I'm always getting asked about Paleo desserts. Even more frequently than questions about Paleo desserts, are questions about Good Fats. One of the ways I approach desserts, especially in the land of kids, is to use them as a vehicle for good fat. There are the usual options, most frequently eggs, butter and coconut. There is one other MOST EXCELLENT option which has only recently become widely available in food grade form. Thanks to the Raw Food Movement, raw organic cacao butter can now be purchased in nearly all natural food stores. Sadly, I feel as though when I mention the Raw Foodists I must immediately distance myself at the same time. Vegan Raw Food activists are primarily a group of slightly to intensely flaky people pushing their own strange/hypocritical food morality, often with trust funds, who would benefit from a very good steak. They have some things really right about food, so I don't like to throw the baby out with the bathwater, but I can't stand their preaching about how people who eat animals are not as spiritually "high", and yet most of these Raw people have adopted several spiritual traditions (drumming, sacred circles, chanting etc...) that originated with the world's HUNTER-gatherers. Uggh. Still, I'm not beyond acknowledging and thanking the Raw Food Folks for making raw cacao butter an option for me.

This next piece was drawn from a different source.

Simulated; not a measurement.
{"formula": "Rb2HfBr5F", "space_group": "I4mm", "property": "orbital make-up of the electronic states", "method": {"name": "r²SCAN+rVV10, with Löwdin's projections of the states", "program": "our DFT code", "known_error": "In our tests on 61 crystals, our DFT code and VASP agreed within 0.05 eV on a centre and 1 point on a share nine times in ten, but another choice of orbitals often changes a share by 10 to 60% of itself, and typically moves a centre by 0.1 eV, or by 0.3 for an early metal's d and 0.7 for a metal's p."}, "notes": ["Our DFT code projects the states on free atoms' orbitals, made orthogonal by Löwdin's method, and our own script averages over energy, so counts and shares are approximate.", "A shell's centre is the mean energy of the middle 80% of its filled states, over all its element's atoms, and its marks are the means around their 10% and 90% points. Its count includes its share of the bonds, so a formally empty shell has one too.", "What a shell has below the lowest energy that is counted, as in the 2s bands of N, O and F, is left out, so its count can be short.", "Energies are from the valence-band top, and states are counted down to −12 eV, or −17 for Rb 4p. A shell may have gaps between its marks, so its centre is a mean and needn't be a level. Weight in a distant band can pull a mark far out, and the centre too.", "The shares of the highest filled and the lowest empty state are means over any states that are degenerate with them. Those within 0.3 eV can differ, since a flatter band nearby can outweigh that state.", "The rest of the states lies in shells that aren't named, such as most elements' outer s, or in no orbital, as between the atoms. Most metals' empty p shells aren't projected on, so their neighbours' counts and shares take in part of that weight.", "These states are calculated without spin–orbit coupling, which would split Br 4p, Hf 5d and Rb 4p.", "The remaining notes are on the crystal's structure and ground state.", "The gap of a halide in r²SCAN+rVV10 is typically 25 to 35% too narrow, by our tests.", "With spin–orbit coupling a gap in r²SCAN+rVV10 is usually too narrow, so it needn't be nearer the real one than the gap without."], "values": {"filled_shells": {"Rb 4p": {"electrons_per_atom": 6.0, "centre_eV": -9.48, "lower_mark_eV": -9.5, "upper_mark_eV": -9.4}, "Hf 5d": {"electrons_per_atom": 2.0, "centre_eV": -2.81, "lower_mark_eV": -4.3, "upper_mark_eV": -1.4}, "Br 4p": {"electrons_per_atom": 5.5, "centre_eV": -1.52, "lower_mark_eV": -2.9, "upper_mark_eV": -0.4}, "F 2p": {"electrons_per_atom": 5.5, "centre_eV": -4.22, "lower_mark_eV": -4.7, "upper_mark_eV": -3.0}}, "shares_within_0.3_eV_of_the_valence_band_top_percent": {"Br 4p": 98, "Hf 5d": 1, "the rest": 1}, "shares_within_0.3_eV_of_the_conduction_band_bottom_percent": {"Hf 5d": 77, "Br 4p": 15, "the rest": 8}, "shares_of_the_highest_filled_state_percent": {"Br 4p": 99, "the rest": 1}, "shares_of_the_lowest_empty_state_percent": {"Hf 5d": 77, "Br 4p": 16, "the rest": 8}}, "structure": {"cell": {"a": 7.512, "c": 10.13}, "sites": [["Rb", "4b", 0, 0.5, 0], ["Hf", "2a", 0, 0, 0.2461], ["Br", "2a", 0, 0, 0.5048], ["Br", "8c", 0.2465, 0.2465, 0.2499], ["F", "2a", 0, 0, 0.0554]], "relaxed_in": "r²SCAN+rVV10", "starting_structure": "a calculated one from the Alexandria database"}, "ground_state": {"method": "r²SCAN+rVV10", "program": "our DFT code", "energy_above_hull_meV_per_atom": 38, "magnetic_order": "none"}, "notes_on_the_results": {"notes": ["The highest energy at which Rb 4p holds most of the states is −9.39 eV, and the next band begins 4.65 eV above that."]}, "run_times": {"this_property": ["Our DFT code, r²SCAN+rVV10 single point with density of states (9 atoms, 5×5×5 k-mesh, 11×11×11 k-mesh for the density of states): 55 s on 16 vCPUs (Intel Xeon)."]}}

Cacao beans grow on a tree. A tree called Theobroma cacao. This, of course, translates to Food of the Gods. Cacao trees are originally a South and Central American equatorial shade tree. Nearly 50% of the cacao bean is fat. This fat is cacao butter. It is about half saturated and half unsaturated fat. Cacao butter is rich and delicious and provides you with a lovely variety of fats. All you hard gainers out there, if you are tired of olive, coconut and eggs, get some cacao butter. It comes in soapy-feeling chunks which need to be gently melted over a pot of hot water (double boiler). After that you can mix in anything you like including minced dried fruit or nuts. Here is an example:

1c unsweetened shredded coconut
1c finely chopped goji berries
1/4 raw honey
3 drops orange oil
3/4c melted cacao butter

Mix well, it will be very crumbly. Press into a pan in a layer and refrigerate. Once it has cooled you'll be able to cut squares out of it.